» YOUR ASSIGNMENT
Each line of the listing must be set down exactly as it stands.

» AVAILABLE DATA
========================================================================
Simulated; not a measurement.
{"formula": "TlZnSnBr5", "space_group": "C2/c", "property": "Bader charges", "method": {"name": "r²SCAN+rVV10, with Bader's analysis of the density", "program": "our DFT code", "known_error": "In our tests on over 100 crystals, our DFT code's and VASP's mean charges of an element differed by 0.01 e in the median, and by about 0.3 e at most, in perchlorates, where our DFT code's match a calculation with all the electrons."}, "notes": ["A Bader charge is not an oxidation state: in a salt it's usually smaller, and in an alloy it also counts how the atoms share the space.", "Our own script averages the atoms' charges, and gives any maximum of the density on a bond between two like atoms of a non-metal or metalloid to those atoms.", "The values leave out spin–orbit coupling.", "The remaining notes are on the crystal's structure and ground state.", "Without spin–orbit coupling, the gap in r²SCAN+rVV10 of a halide of Tl or Pb is typically about 10% too narrow."], "structure": {"cell": {"a": 9.336, "b": 12.578, "c": 10.071, "beta": 113.76}, "sites": [["Tl", "4e", 0, 0.3592, 0.25], ["Zn", "4e", 0, 0.683, 0.25], ["Sn", "4a", 0, 0, 0], ["Br", "4e", 0, 0.1055, 0.25], ["Br", "8f", 0.131, 0.2125, 0.6326], ["Br", "8f", 0.1734, 0.4254, 0.95]], "relaxed_in": "r²SCAN+rVV10", "starting_structure": "a calculated one from the Alexandria database"}, "values": {"mean_charges_e": {"Tl": 0.73, "Zn": 1.03, "Sn": 1.21, "Br": -0.6}, "mean_basin_volumes_Å3": {"Tl": 33.9, "Zn": 13.9, "Sn": 23.7, "Br": 39.5}}, "ground_state": {"method": "r²SCAN+rVV10", "program": "our DFT code", "energy_above_hull_meV_per_atom": 56, "magnetic_order": "none"}, "run_times": {"this_property": ["Our DFT code, r²SCAN+rVV10 single point with Bader charges (16 atoms, 84 k-points): 24 s on 16 vCPUs (Intel Xeon)."]}}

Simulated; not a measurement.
{"formula": "Sr3CaNi2W2O12", "space_group": "P1", "property": "band gap", "method": {"name": "HSE06, without phonons or spin–orbit coupling, but for the values that name the coupling", "program": "dft", "known_error": "In our tests on 44 magnetic insulators of 3d metals, HSE06 missed the measured gap, mostly an edge of absorption, by 0.7 eV on average, and was usually too wide."}, "notes": ["Excitations within a partly filled d shell can absorb light far below this gap.", "That is with the moments along c, and is only an estimate, since a magnet's band edges may be other states in the two methods.", "The remaining notes are on the crystal's structure and ground state.", "r²SCAN+U can choose the wrong magnetic order, or give one to a crystal that really has none."], "structure": {"cell": {"a": 5.553, "b": 5.56, "c": 7.855, "alpha": 90.08, "beta": 90.03, "gamma": 90}, "sites": [["Sr", "1a", 0, 0, 0], ["Sr", "1a", 0.009, 0.0439, 0.5013], ["Sr", "1a", 0.5072, 0.5047, 0.0009], ["Ca", "1a", 0.5015, 0.5581, 0.4992], ["Ni", "1a", 0.0055, 0.5227, 0.7491], ["Ni", "1a", 0.5053, 0.0252, 0.2519], ["W", "1a", 0.0039, 0.523, 0.2538], ["W", "1a", 0.5072, 0.0241, 0.748], ["O", "1a", 0.0574, 0.5174, 0.0118], ["O", "1a", 0.2194, 0.7913, 0.2767], ["O", "1a", 0.2373, 0.81, 0.7276], ["O", "1a", 0.2786, 0.3185, 0.2933], ["O", "1a", 0.3039, 0.2991, 0.7086], ["O", "1a", 0.4516, 0.0422, 0.9896], ["O", "1a", 0.5579, 0.9927, 0.5085], ["O", "1a", 0.7178, 0.7543, 0.7816], ["O", "1a", 0.7388, 0.7382, 0.2201], ["O", "1a", 0.7782, 0.233, 0.7716], ["O", "1a", 0.7967, 0.2511, 0.2277], ["O", "1a", 0.9328, 0.5263, 0.4924]], "relaxed_in": "r²SCAN+U (U = 2.4 eV on Ni and 3 eV on W)", "starting_structure": "a calculated one from the Materials Project"}, "values": {"band_gap_eV": 4.39, "gap_type": null, "least_direct_gap_eV": null, "band_gap_with_spin_orbit_eV": 4.33, "sizes_of_the_largest_moments_within_atomic_spheres_μB": {"Ni": 1.73}}, "ground_state": {"method": "r²SCAN+U", "program": "dft", "energy_above_hull_meV_per_atom": 10, "band_gap_eV": 3.52, "band_gap_with_spin_orbit_eV": 3.46, "magnetic_order": "antiferromagnetic"}, "notes_on_the_results": {"notes": ["Whether the gap is direct is left open, since the calculated cell, of 40 atoms, is nearly 4 copies of a smaller one, whose bands it folds together.", "The gap with spin–orbit coupling is HSE06's, less the 0.06 eV that the coupling takes from the gap in r²SCAN+U on this structure."]}, "run_times": {"this_property": ["HSE06 single point with band energies (40 atoms, 12 k-points, bands at 4 k-points, spin-polarised): 3.6 min on 16 vCPUs (AMD EPYC)."]}}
========================================================================
» SOLUTION TO THE PROBLEM
Simulated; not a measurement.
{"formula": "TlZnSnBr5", "space_group": "C2/c", "property": "Bader charges", "method": {"name": "r²SCAN+rVV10, with Bader's analysis of the density", "program": "our DFT code", "known_error": "In our tests on over 100 crystals, our DFT code's and VASP's mean charges of an element differed by 0.01 e in the median, and by about 0.3 e at most, in perchlorates, where our DFT code's match a calculation with all the electrons."}, "notes": ["A Bader charge is not an oxidation state: in a salt it's usually smaller, and in an alloy it also counts how the atoms share the space.", "Our own script averages the atoms' charges, and gives any maximum of the density on a bond between two like atoms of a non-metal or metalloid to those atoms.", "The values leave out spin–orbit coupling.", "The remaining notes are on the crystal's structure and ground state.", "Without spin–orbit coupling, the gap in r²SCAN+rVV10 of a halide of Tl or Pb is typically about 10% too narrow."], "structure": {"cell": {"a": 9.336, "b": 12.578, "c": 10.071, "beta": 113.76}, "sites": [["Tl", "4e", 0, 0.3592, 0.25], ["Zn", "4e", 0, 0.683, 0.25], ["Sn", "4a", 0, 0, 0], ["Br", "4e", 0, 0.1055, 0.25], ["Br", "8f", 0.131, 0.2125, 0.6326], ["Br", "8f", 0.1734, 0.4254, 0.95]], "relaxed_in": "r²SCAN+rVV10", "starting_structure": "a calculated one from the Alexandria database"}, "values": {"mean_charges_e": {"Tl": 0.73, "Zn": 1.03, "Sn": 1.21, "Br": -0.6}, "mean_basin_volumes_Å3": {"Tl": 33.9, "Zn": 13.9, "Sn": 23.7, "Br": 39.5}}, "ground_state": {"method": "r²SCAN+rVV10", "program": "our DFT code", "energy_above_hull_meV_per_atom": 56, "magnetic_order": "none"}, "run_times": {"this_property": ["Our DFT code, r²SCAN+rVV10 single point with Bader charges (16 atoms, 84 k-points): 24 s on 16 vCPUs (Intel Xeon)."]}}

Simulated; not a measurement.
{"formula": "Sr3CaNi2W2O12", "space_group": "P1", "property": "band gap", "method": {"name": "HSE06, without phonons or spin–orbit coupling, but for the values that name the coupling", "program": "dft", "known_error": "In our tests on 44 magnetic insulators of 3d metals, HSE06 missed the measured gap, mostly an edge of absorption, by 0.7 eV on average, and was usually too wide."}, "notes": ["Excitations within a partly filled d shell can absorb light far below this gap.", "That is with the moments along c, and is only an estimate, since a magnet's band edges may be other states in the two methods.", "The remaining notes are on the crystal's structure and ground state.", "r²SCAN+U can choose the wrong magnetic order, or give one to a crystal that really has none."], "structure": {"cell": {"a": 5.553, "b": 5.56, "c": 7.855, "alpha": 90.08, "beta": 90.03, "gamma": 90}, "sites": [["Sr", "1a", 0, 0, 0], ["Sr", "1a", 0.009, 0.0439, 0.5013], ["Sr", "1a", 0.5072, 0.5047, 0.0009], ["Ca", "1a", 0.5015, 0.5581, 0.4992], ["Ni", "1a", 0.0055, 0.5227, 0.7491], ["Ni", "1a", 0.5053, 0.0252, 0.2519], ["W", "1a", 0.0039, 0.523, 0.2538], ["W", "1a", 0.5072, 0.0241, 0.748], ["O", "1a", 0.0574, 0.5174, 0.0118], ["O", "1a", 0.2194, 0.7913, 0.2767], ["O", "1a", 0.2373, 0.81, 0.7276], ["O", "1a", 0.2786, 0.3185, 0.2933], ["O", "1a", 0.3039, 0.2991, 0.7086], ["O", "1a", 0.4516, 0.0422, 0.9896], ["O", "1a", 0.5579, 0.9927, 0.5085], ["O", "1a", 0.7178, 0.7543, 0.7816], ["O", "1a", 0.7388, 0.7382, 0.2201], ["O", "1a", 0.7782, 0.233, 0.7716], ["O", "1a", 0.7967, 0.2511, 0.2277], ["O", "1a", 0.9328, 0.5263, 0.4924]], "relaxed_in": "r²SCAN+U (U = 2.4 eV on Ni and 3 eV on W)", "starting_structure": "a calculated one from the Materials Project"}, "values": {"band_gap_eV": 4.39, "gap_type": null, "least_direct_gap_eV": null, "band_gap_with_spin_orbit_eV": 4.33, "sizes_of_the_largest_moments_within_atomic_spheres_μB": {"Ni": 1.73}}, "ground_state": {"method": "r²SCAN+U", "program": "dft", "energy_above_hull_meV_per_atom": 10, "band_gap_eV": 3.52, "band_gap_with_spin_orbit_eV": 3.46, "magnetic_order": "antiferromagnetic"}, "notes_on_the_results": {"notes": ["Whether the gap is direct is left open, since the calculated cell, of 40 atoms, is nearly 4 copies of a smaller one, whose bands it folds together.", "The gap with spin–orbit coupling is HSE06's, less the 0.06 eV that the coupling takes from the gap in r²SCAN+U on this structure."]}, "run_times": {"this_property": ["HSE06 single point with band energies (40 atoms, 12 k-points, bands at 4 k-points, spin-polarised): 3.6 min on 16 vCPUs (AMD EPYC)."]}}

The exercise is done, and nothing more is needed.